Those restrictions now overlap with a new enhanced residential parking permit program, leaving some drivers with nowhere to park on certain streets.

The program, also referred to as ERPP, was created by Councilman Jim Graham. It restricts 50 percent of parking - one half of the street - to residents only. It's only in effect in Ward 1 and other select pockets of the District.

But critics say it creates a new burden for drivers from out-of-state or from other neighborhoods.

Mike Smith of Northwest Washington said, "I think any restriction on it is gonna discourage people from having cars."

Along U Street, parking for popular bars and restaurants often overflow onto nearby residential streets.

"And it's hard to find parking where I live because a lot of visitors are there," added D.C. resident Alison Redd.

Once a pilot program, Enhanced Residential Parking is enforce across Ward 1.

Graham, (D) D.C. Council, said, "It's not a magic cure-all, but for the first time people are finding parking spaces."

To park on one side of the street, drivers need an RPP sticker.

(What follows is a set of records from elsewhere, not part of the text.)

Computed values

[GFN1-xTB (tight binding)] Ti5C2N3 (R-3m): lowest optical phonon at the zone centre (negative if imaginary) = 97.22 cm⁻¹
[GGA-PBEsol] Ga2Al2PAs3 (P-4m2), +0.5% biaxial strain in the (001) plane: lowest optical phonon at the zone centre (negative if imaginary) = 69.94 cm⁻¹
Calculated properties

DD-r2SCANH with spin-orbit coupling gives Nb2P2Rb2S11 (P2_1/m) a DD-r2SCANH minimum direct gap minus fundamental gap of 0.00 eV.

DFT results

r2SCAN predicts that ordered MnS0.25Se0.75 (Cm) (remark: not the ground state) has a mean distance from the Mn site to its 4 nearest neighbours of 2.535 Å.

PBEsol run on Mg4HfAg5 (P4/mmm, no. 123) (remark: without LO-TO splitting) finished: highest zone-center phonon = 236 cm⁻¹
MACE-MPA-0 (machine-learned potential) run on CaNiRuGe2 (I-4m2, no. 119) (remark: without LO-TO splitting) finished: highest zone-center phonon = 230 cm⁻¹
First-principles data

Zr4Co7Cu [R-3m]
functional: DFT-r2SCAN
max. atomic moment: 1.57 μ_B
μ_0M_s: 0.46 T
absolute DOS spin polarization at E$_F$: 5 %

Ba$_3$IF$_5$ [P4/nmm, no. 129]
functional: DFT-r2SCAN
density ρ: 5.00 g/cm³
energy relative to competing phases: 8 meV per atom
atomization energy per atom: 5.16 eV per atom

Bi$_2$NiO$_4$ (bismuth nickel oxide) [P4/ncc, no. 130]
functional: DFT-r2SCAN
E$_f$: -1.2 eV per atom

SrNd2Os3Si9 [Fmm2], (111) surface
functional: DFT-r2SCAN
surface energy per unit area: 1.5 J/m²

OsAlNF$_6$ [C2/m, no. 12]
functional: r²SCAN+rVV10
net magnetic moment μ: 0.0 Bohr magnetons per atom

Ba$_{12}$Lu$_{23}$AuO$_{48}$ (barium lutetium gold oxide) [P1, no. 1]
functional: DFT-HSE06
calculated band gap in the presence of spin-orbit coupling: 2.91 eV

Y$_4$GaThS$_4$ (yttrium gallium thorium sulfide) [I4/m, no. 87], (310) surface
functional: DFT-r2SCAN
remark: on (310), N next to Th, H to Ga and Th
E$_a$(NH$_3$* dissociation, r2SCAN): 0.89 eV
r2SCAN TS energy for NH$_3$ dissociation relative to the gas-phase molecule and clean surface: -0.08 eV

Hf$_5$TiC$_6$ (hafnium titanium carbide) [P4/mmm, no. 123], (110) surface
functional: DFT-r2SCAN
surface energy per unit area: 1.8 J/m²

"...we know others want to park in our neighborhoods, but the first priority should be those who live there," Graham explained.

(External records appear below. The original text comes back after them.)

Compound & Symmetry & System & Theory & Remark & Result & experimental value \\
\hline
α-aluminum phosphate & - & 5 GPa & DFT-r2SCAN & - & calculated E_gap 6.7 eV & AlPO4 (phase not stated) at ambient pressure: optical gap = 8.1 eV \\
tungsten trioxide & P1 & - & DFT-PBE & - & longest W bond length in the first coordination shell 2.066 Å & - \\
ZnNi2Fe & Pmmm & - & DFT-PBE & - & crystal density 8.410 g/cc; mean nearest-neighbor separation 2.517 Å; length of lattice vector a 2.591 Å; lattice parameter b 3.445 Å; cell parameter along the c axis 5.278 Å; ⟨dNN⟩ (Fe site, 12-fold coordination) 2.543 Å & - \\
Ni3ErP2 & P6/mmm & - & DFT-PBE & - & volume per atom 13 Å³/atom & - \\
Li2ZnSnSe4 & I-4 & +2% biaxial strain in the (001) plane & GLLB-SC & - & calculated direct gap Eg,dir 2.735 eV & unstrained Li2ZnSnSe4 (monoclinic, Pc): band gap = 2.0 eV \\
YLi2 & Fd-3m & - & DFT-PBEsol & - & volume per atom 23 Å³/atom & - \\
BiPbZn2 & Pm & - & MACE-MPA-0 (machine-learned potential) & doubtful & volume per atom 24 Å³/atom & - \\
Ir3LaGeSi & P6/mmm & under biaxial strain of -3% in the (0001) plane & DFT-PBEsol & - & strain energy 38.22 meV per atom; mean in-plane stress (negative in compression) -12.26 GPa & - \\
Pb2Ge2Se3Te3 & Cm & +1.5% [010] uniaxial strain & PET-OMat-S (machine-learned potential) & - & volume per atom 29 Å³/atom & - \\
bcc niobium & - & - & GFN1-xTB (tight binding) & - & bulk modulus K 100 GPa & bulk modulus = 169 GPa (bcc) \\
Ni4Co3Ge4 & P3m1 & under biaxial strain of +1% in the (11-20) plane & PET-OMat-S (machine-learned potential) & - & strain energy 1.667 meV per atom; mean in-plane stress (negative in compression) 2.063 GPa & - \\
Fe4Os4La3B6 & Fmm2 & - & SevenNet-0 (machine-learned potential) & - & volume per atom 13 Å³/atom & - \\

Calculated properties

Pt7Sn8TcS8 (P1); r²SCAN; modulus of rigidity (G) 61 GPa; Young's modulus E 157 GPa
Zn<sub>8</sub>NiTa<sub>15</sub>N<sub>32</sub> (zinc nickel tantalum nitride) (C2); r²SCAN; modulus of rigidity (G) 90 GPa; Young's modulus E 234 GPa
Zn<sub>2</sub>GaV<sub>3</sub>O<sub>11</sub> (zinc gallium vanadium oxide) (P-1); r²SCAN; modulus of rigidity (G) 42 GPa; Young's modulus E 114 GPa
Ti-Zn-In compound Ti<sub>3</sub>Zn<sub>2</sub>In<sub>2</sub> (Cmmm); r²SCAN; modulus of rigidity (G) 67 GPa; Young's modulus E 166 GPa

Computed values

We ran GGA-PBE on Mn5Pt2Re (space group P4/mmm) (ε_biax = -1.5% in the (001) plane) and found that its density of states within about 0.2 eV of the Fermi level is 0.731 states/eV per atom, its spin polarisation near the Fermi level is -6.96 %, its largest spin moment on one atom is 3.054 μB, its energy relative to the unstrained cell is 7.211 meV/atom and its mean in-plane stress, positive in tension is -6.148 GPa.
When C4CoSc3 (space group Immm) (ε_biax = +1.5% in the (001) plane) is calculated with GGA-PBEsol, the density of states within about 0.2 eV of the Fermi level is 0.399 states/eV per atom, the energy relative to the unstrained cell is 6.081 meV/atom and the mean in-plane stress, positive in tension is 5.969 GPa.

DFT results

compound	system	functional	remark	initial-state O 1s binding-energy shift (relative to its element's mean in the defect-free film) [eV]	initial-state O 1s binding-energy shift (relative to the same atom without the defect) [eV]
a-InGaZnO4 (cooling rate 270 K/ps)	O atom (bonded to 1 In, 1 Ga and 1 Zn; to 2 In, 1 Ga and 1 Zn without the defect; 3.10 Å from the defect) at an O vacancy (charge +2; the missing O was bonded to 1 In, 1 Ga and 1 Zn; nearest metals Zn at 2.1 Å, In at 2.5 Å, Ga at 3.0 Å, Ga at 3.1 Å and Ga at 3.5 Å)	DFT-r2SCAN	not checked against measurements; a learned potential made the glass; without the cell's charged background, about 0.2 eV higher per unit of positive charge; with the core hole its sign may differ	0.22	0.32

Calculated properties

We ran HISS on Sc2SnP in R-3m and found that its calculated band-gap energy is 0.0 eV. When AgCu in #194 (in the SnCu lattice) is calculated with GGA-PBEsol, the average DOS within approximately ±0.2 eV of the Fermi level is 0.300 states/eV per atom, the average Fermi velocity is 7.859 10⁵ m/s, the intraband plasma frequency ω<sub>p</sub> (isotropic average) is 6.229 eV, the intraband plasma energy for polarisation parallel to the basal plane is 5.845 eV, the ω<sub>p</sub> ∥ c is 6.934 eV and the directionally averaged resistivity–mean free path product is 12.60 10⁻¹⁶ Ω m². When β-molybdenum monoboride is calculated with vdW-DF3-opt2, the lowest zone-center optical phonon frequency (negative if imaginary) is 197.9 cm^-1. We ran SevenNet-l3i5 (machine-learned potential) on Ag<sub>2</sub>Cs<sub>3</sub>P<sub>2</sub>Rb in #6 and found that its volume is 36 Å³ per atom. We ran rev-vdW-DF2 on SeTe<sub>2</sub> in #160 (under 1.5 GPa) and found that its calculated minimum direct band gap is 0.578 eV. When chalcopyrite copper aluminum disulfide ((110) biaxial strain, ε<sub>∥</sub> = +3%, ε<sub>⊥</sub> = 0) is calculated with DFT-LDA (remark: doubtful: the result may owe much to the strain of another method's geometry), the calculated minimum direct band gap is 1.339 eV. Experiment gives unstrained CuAlS2 (chalcopyrite, I-42d) a band gap of 3.6 eV. We ran r2SCAN meta-GGA on CuPtSnZr in #216 and found that its average DOS within approximately ±0.2 eV of the Fermi level is 0.357 states/eV per atom and its average Fermi velocity is 6.265 10⁵ m/s. When Br<sub>4</sub>CaCs<sub>2</sub>I<sub>2</sub>Mg in #139 is calculated with r2SCAN meta-GGA, the unit cell dimension a is 7.853 Å, the unit-cell edge length c is 12.07 Å, the density ρ is 4.031 g cm⁻³ and the mean NN distance is 3.000 Å. When Cd<sub>3</sub>O<sub>8</sub>Zn<sub>5</sub> in #156 is calculated with r2SCAN meta-GGA, the density ρ is 6.158 g cm⁻³, the mean NN distance is 1.997 Å, the unit cell dimension a is 3.337 Å, the unit-cell edge length c is 22.15 Å and the mean bond length between the Cd site and its 4 nearest neighbours is 2.162 Å. We ran GGA-PBEsol on Ga5BSb6 in Pmm2 (remark: without LO-TO splitting) and found that its highest-frequency Γ mode without LO–TO splitting is 519 cm^-1. We ran r2SCAN meta-GGA on BrCl<sub>3</sub>CsInRb<sub>2</sub> in #6 and found that its mean interatomic distance between bromine and its 6 nearest neighbouring atoms is 3.430 Å and its mean interatomic distance between chlorine and its 6 nearest neighbouring atoms is 3.359 Å. When Ge<sub>2</sub>Mg<sub>3</sub>O<sub>8</sub>Zn in #164 is calculated with r2SCAN meta-GGA (remark: doubtful), the m<sub>h</sub>* (harmonic average over directions) is 1.506 m_e. We ran DFT-LDA on Mo<sub>2</sub>S<sub>5</sub>SeSn in #8 (remark: doubtful: it includes the strain energy of another functional's geometry) and found that its E<sub>form</sub> is -0.7 eV per atom. When As<sub>3</sub>In<sub>4</sub>N in #25 is calculated with SOGGA, the calculated band-gap energy is 0.0 eV. We ran HSE06 hybrid DFT on La2YSn in P4/mmm and found that its bulk elastic modulus is 46 GPa. When Ba<sub>2</sub>CuIr in #160 (under 1 GPa) is calculated with r2SCAN meta-GGA, the unit cell dimension a is 4.356 Å, the unit-cell edge length c is 24.66 Å, the density ρ is 6.520 g cm⁻³, the mean NN distance is 2.869 Å, the smallest first-neighbour distance of barium is 3.224 Å and the maximum distance from Ba to its first-shell neighbors is 3.226 Å.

Formula; Symmetry; Case; Theory; Result
trigonal Sr3S2Se; P-3m1; in the unit cell of Ba3S2Se; r2SCAN; "mean distance to the nearest neighbour 3.237 Å; mean distance from the Sr site to its 6 nearest neighbours 3.248 Å"
hexagonal molybdenum diarsenide; P-6m2; in the unit cell of CrAs2; r2SCAN; "mean distance to the nearest neighbour 2.340 Å; mean distance from the Mo site to its 6 nearest neighbours 2.447 Å"
InAlS2; Pnma; on the lattice of InAlSe2; PBEsol; "mean distance to the nearest neighbour 2.399 Å; mean distance from the S site to its first shell of neighbours 2.302 Å"
CoB; P-6m2; on the lattice of RuB; r2SCAN; "mean distance to the nearest neighbour 2.178 Å; mean distance from the Co site to its 6 nearest neighbours 2.178 Å"
BeZnSnSiP4; I-4; on the lattice of BeCdSnSiP4; r2SCAN; "mean distance to the nearest neighbour 2.336 Å; mean distance from the Zn site to its 4 nearest neighbours 2.398 Å"
Pb6SiO8; F-43m; on the lattice of Sn6SiO8; HSE06; "mean distance to the nearest neighbour 1.985 Å; mean distance from the Pb site to its 2 nearest neighbours 2.160 Å"
triclinic RbAsCl3F; P1; -4.5% (001) biaxial strain, out-of-plane dimension fixed; PBEsol; mean distance to the nearest neighbour 2.303 Å
monoclinic Mo5NbZr2; C2/m; in the unit cell of Ti2NbMo5; r2SCAN; "mean distance to the nearest neighbour 2.712 Å; mean distance from the Zr site to its 14 nearest neighbours 2.928 Å"
hexagonal magnesium boronitride; -; -3% (0001) biaxial strain, out-of-plane dimension fixed; HSE06; "mean distance to the nearest neighbour 1.715 Å; shortest distance from B to its first shell of neighbours 1.330 Å; longest distance from B to its first shell of neighbours 1.330 Å"
orthorhombic Hg2ZnCdSTe3; Amm2; -2.4% (001) biaxial strain, out-of-plane dimension fixed; r2SCAN; "mean distance to the nearest neighbour 2.572 Å; shortest distance from Te to its first shell of neighbours 2.577 Å; longest distance from Te to its first shell of neighbours 2.804 Å"
monoclinic In2GeBr2I2; C2/m; in the unit cell of In2SnBr2I2; PBEsol; "mean distance to the nearest neighbour 3.029 Å; mean distance from the Ge site to its 6 nearest neighbours 2.915 Å"
rhombohedral AlSc2K3Sb3H3; R3; in the unit cell of Rb3Sc2AlSb3H3; r2SCAN; "mean distance to the nearest neighbour 2.304 Å; mean distance from the K site to its 3 nearest neighbours 2.899 Å"
rhombohedral YNa2AgCl6; R3; in the unit cell of KNa2YCl6; PBEsol; "mean distance to the nearest neighbour 2.597 Å; mean distance from the Ag site to its 6 nearest neighbours 3.099 Å"
orthorhombic CaBa2S3; Immm; in the unit cell of Ba2SrS3; r2SCAN; "mean distance to the nearest neighbour 3.074 Å; mean distance from the Ca site to its 6 nearest neighbours 3.052 Å"
WZ gallium(III) arsenide; -; under +4.5% shear between [0001] and [11-20]; HSE06; "mean distance to the nearest neighbour 2.447 Å; shortest distance from Ga to its first shell of neighbours 2.447 Å; longest distance from Ga to its first shell of neighbours 2.471 Å"
β-cristobalite silicon dioxide; I-42d; +2% strain along the [110] axis, no transverse cell relaxation; r2SCAN; "mean distance to the nearest neighbour 1.613 Å; shortest distance from Si to its first shell of neighbours 1.613 Å; longest distance from Si to its first shell of neighbours 1.613 Å"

But for two hours once a week, residential street sweeping restricts anyone from parking on the other side of the street. For those two hours, non-residents have nowhere to park.

Tourist Wayne Jackson said, "You know, I think D.C. is great, but if you want people like me to come and visit, get some parking."

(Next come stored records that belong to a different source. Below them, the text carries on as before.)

Calculated properties

| crystal | symmetry | case | theory | theoretical bandgap energy [eV] | expt. |
|---|---|---|---|---|---|
| ScInS3 | R3c | - | LDA | 1.63 | - |
| CuSnBi | F-43m | - | HSE12 | 0.00 | - |
| Cu3TaS2Te2 | Cmm2 | -1.5% uniaxial strain along [010] | HSE06 | 1.98 | - |
| Ta3RuVN5 | P3m1 | - | HISS | 0.00 | - |
| Cu2Si | Fm-3m | - | revTPSS | 0.00 | - |
| LaCuN | P42/mmc | - | HSE06 | 0.00 | - |
| Zn4SnTe5 | R-3m | - | HSE06 | 0.00 | - |
| Zr6InSi | Pm-3 | - | HSE06 | 0.00 | - |
| KMgAgTe2 | I-4m2 | - | HSE06 | 2.21 | - |
| bronze-phase titanium dioxide | - | applied [001]–[010] shear of +1.5% | HSE06 | 4.37 | TiO2 (TiO2 (B), C2/m): band gap 3.0 eV (n-type) |
| ZnGa2SiAs4 | I-42m | +2% biaxial strain in the (100) plane | HISS | 1.85 | - |
| HfNi6Al | P4/mmm | - | PBEsol | 0.00 | - |
| BaAlGa2Si | I4mm | - | TM | 0.00 | - |
| tiemannite (mercury selenide) | - | uniaxial [111] strain of -1% | PBEsol | 0.00 | unstrained HgSe (F-43m): band gap 0.0 eV (zero-gap material) |
| Sc2S3 (scandium(III) sulfide) | C2/m | - | HSE06 | 2.07 | Sc2S3 (Fddd): band gap 2.8 eV |
| MgHg2BeZn2S6 | Cm | - | r2SCAN+rVV10 | 1.61 | - |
Calculated properties

Within HSE06 ΔSCF on r2SCAN geometries, the Zr-H pair (Zr_Hf–Hᵢ) in baddeleyite-type HfO₂ (charge +1, atom: Hf with 7 O at 2.07 to 2.18 Å and 1 H at 2.35 Å, 2.4 Å from the defect) (remark: such values missed their lab check, which had only other elements; the frozen core may make Hf's shifts 10 to 20% too large) is found to have a ΔBE(Hf 4f) vs. defect-free bulk of 0.37 eV.

Within PBEsol ΔSCF on HSE06 geometries, a Hf atom (bonded to 6 O at 2.00 to 2.47 Å; 3.4 Å into the amorphous HfO2 from the interface) in a stack of HfO₂ on SiO₂ (both amorphous, model 2) (remark: atoms' shifts narrowly missed their lab check; one small model of the interface; the frozen core made Hf's shifts 21% too large in test molecules) is found to have a hafnium 4f binding energy minus its average over the interior of the amorphous HfO₂ layer of 0.45 eV, an initial-state (IS) term of the Hf 4f core-level shift (CLS) with the mean line inside the amorphous HfO₂ taken as zero of 0.42 eV and a total minus initial-state Hf 4f core-level shift (both relative to the mean line inside the amorphous HfO₂) of 0.03 eV.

| compound | space group | case | theory | remark | result |
|---|---|---|---|---|---|
| Ga$_2$O$_3$ | #12 | β-Ga2O3 structure, b < c < a, β = 104°, uniaxial strain perpendicular to (100), in-plane lattice parameters fixed | r²SCAN | - | lowest phonon frequency at 6% tensile strain (small-supercell wavevectors, translational modes excluded, negative if imaginary) 3.18 THz; lowest phonon frequency at 7.5% tensile strain (small-supercell wavevectors, translational modes excluded, negative if imaginary) 2.92 THz |
| clean α-Al$_2$O$_3$(0001) surface | - | band of the Hf-Cl stretch of Cl bonded to Hf (one mode per cell) at the reacting site after the step HfCl4 → HfCl3* + Cl*, 1.4 nm² surface cell | r2SCAN+rVV10 | the product may have lower forms; less sure, as it couples to atoms that were held | contribution of the assigned motion to the band 70 % |
| oxygen vacancy near the a-Hf$_{0.5}$Zr$_{0.5}$O$_2$/a-SiO$_2$ interface | - | with the Fermi level at the a-Hf$_{0.5}$Zr$_{0.5}$O$_2$ VBM and O$_2$ molecules as reference state, 3.1 Å into a-SiO$_2$ from interface 1, 2 silicon neighbors | r²SCAN | one site in one model; not checked against measurements | formation energy for a defect charge of 0 6.18 eV |
| NaCl | #225 | cleavage fracture on (111) planes, split across an interplanar gap of 1.62 Å, exposing sodium on one face and chlorine on the opposite face | r²SCAN | not checked against measurements | maximum traction under rigid separation 12.4 GPa; displacement jump at peak traction 1.400 Å |
| amorphous InGaZnO4 with 6.9 OH per nm² | - | surface O atom (bonded to Zn and Ga, and to Mo of the adsorbate; 0.6 Å below the adsorbate-free surface's top heavy atom) beside reacted MoO2Cl2 (split into ClMoO2 (on O) and Cl (on Ga)), coverage 0.86 per nm² | r2SCAN on r2SCAN+rVV10 geometries | one small patch, and a learned potential made the glass; the surface is metastable, as it has a lower form; other products may be lower | O Bader charge (ground state) -1.14 e; QTAIM charge of O in the presence of the core hole, including the hole's charge -0.74 e |
| amorphous SiO$_2$ surface with an OH density of 4.1 nm⁻² | - | reaction O-SiH(NMe2)2* + H2O → O-SiH(NMe2)(OH)* + HNMe2 (co-reactant's ligand exchange; following O-H* + SiH(NMe2)3 → O-SiH(NMe2)2* + HNMe2; the grafted Si is bonded to one O of the surface), 1.45 nm² supercell | r2SCAN+rVV10 | not checked against measurements; one patch of a glass that a learned potential made | reactant adsorption energy (negative if bound) -0.55 eV; energy of the separated products relative to the separated reactants -0.30 eV |
| monoclinic HfO$_2$ | - | pair made of a Hf vacancy and a Si atom occupying a Hf lattice site (V$_{Hf}$–Si$_{Hf}$), charge -4, C1 symmetry, local vibrational mode: the 2nd highest of 3, mainly a stretch of O-Si | PBEsol at r2SCAN's lattice | its lab check passed, but had no case like this | mode frequency (harmonic) 1011 cm⁻¹ |
| amorphous indium-gallium oxide (1:1 In:Ga) | - | pristine structure | HSE06 on r2SCAN geometries | such values missed their lab check; a learned potential made the glass | average absolute oxygen-17 quadrupole coupling constant C_Q (mean of 4 quenched samples) 4.37 MHz; minimum over 4 quenched structures of the average absolute quadrupolar coupling C_Q for ¹⁷O 4.19 MHz; site-averaged absolute NQCC (C_Q) of O-17, maximum among 4 quenched structures 4.62 MHz; scatter (1σ) of the mean size of the quadrupole coupling C_Q of ¹⁷O (over 4 quenched samples) 0.18 MHz; mean size of the quadrupole coupling C_Q of ⁷¹Ga (mean over 4 quenched samples) 16.8 MHz; mean size of the quadrupole coupling C_Q of ⁷¹Ga (lowest of 4 quenched samples) 15.9 MHz |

AAA Mid-Atlantic's Lon Anderson says it's great the government wants to protect curbside parking for residents, but visitors are desperate for parking too.

According to Destination D.C., 10 million overnight visitors traveled to D.C. by car in 2008. They made up 65 percent of tourists who came that year.

"And the question is how difficult should we make it for them to be here? How much should we penalize them...realistically, what we're talking about is these people probably parking there and then getting tickets," Anderson said.

But Graham points out the overlap in restrictions doesn't last all day.

"We've got to clean the streets. I mean, this is the great tension. Do you want clean streets or do you want parking?," Graham asked.

Graham also says residents can temporarily provide their nannies, contractors or servicemen with a DMV sanctioned visitor's pass to park on the resident-only side of the street carefree.

DDOT says the Enhanced Residential Parking Program is in effect on 550 neighborhood blocks. Violators will be ticketed and towed.